--- WORK ORDER ---
According to the text on comparing means and adjusting p values, how is the p-value adjustment done when the formula contains multiple variables?

--- SELECTED TEXT ---
In other words, we use the following convention for symbols indicating statistical significance:

  • ns: p > 0.05

  • *: p <= 0.05

  • **: p <= 0.01

  • ***: p <= 0.001

  • ****: p <= 0.0001

p.adjust.method

method for adjusting p values (see p.adjust). Has impact only in a situation, where multiple pairwise tests are performed; or when there are multiple grouping variables. Allowed values include "holm", "hochberg", "hommel", "bonferroni", "BH", "BY", "fdr", "none". If you don't want to adjust the p value (not recommended), use p.adjust.method = "none".

Note that, when the formula contains multiple variables, the p-value adjustment is done independently for each variable.

...

Other arguments to be passed to the test function.

Value

return a data frame with the following columns:

  • .y.: the y variable used in the test.

  • group1,group2: the compared groups in the pairwise tests. Available only when method = "t.test" or method = "wilcox.test".

  • p: the p-value.

  • p.adj: the adjusted p-value. Default for p.adjust.method = "holm".

  • p.format: the formatted p-value.

  • p.signif: the significance level.

  • method: the statistical test used to compare groups.

Examples

# Load data
#:::::::::::::::::::::::::::::::::::::::
data("ToothGrowth")
df <- ToothGrowth

# One-sample test
#:::::::::::::::::::::::::::::::::::::::::
compare_means(len ~ 1, df, mu = 0)

# Two-samples unpaired test
#:::::::::::::::::::::::::::::::::::::::::
compare_means(len ~ supp, df)

# Two-samples paired test
#:::::::::::::::::::::::::::::::::::::::::
compare_means(len ~ supp, df, paired = TRUE)

# Compare supp levels after grouping the data by "dose"
#::::::::::::::::::::::::::::::::::::::::
compare_means(len ~ supp, df, group.by = "dose")

# pairwise comparisons
#::::::::::::::::::::::::::::::::::::::::
# As dose contains more thant two levels ==>
# pairwise test is automatically performed.
compare_means(len ~ dose, df)

--- DATA SEGMENT ---
Calculated properties

formula	symmetry	case	theory	volume per atom [A^3/atom]	expt.
Ge5Sn	I-4m2	+0.75% uniaxial strain along [001]	DFT-PBE	26.1	-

--- RESPONSE TO THE EXERCISE ---
It is done independently for each variable.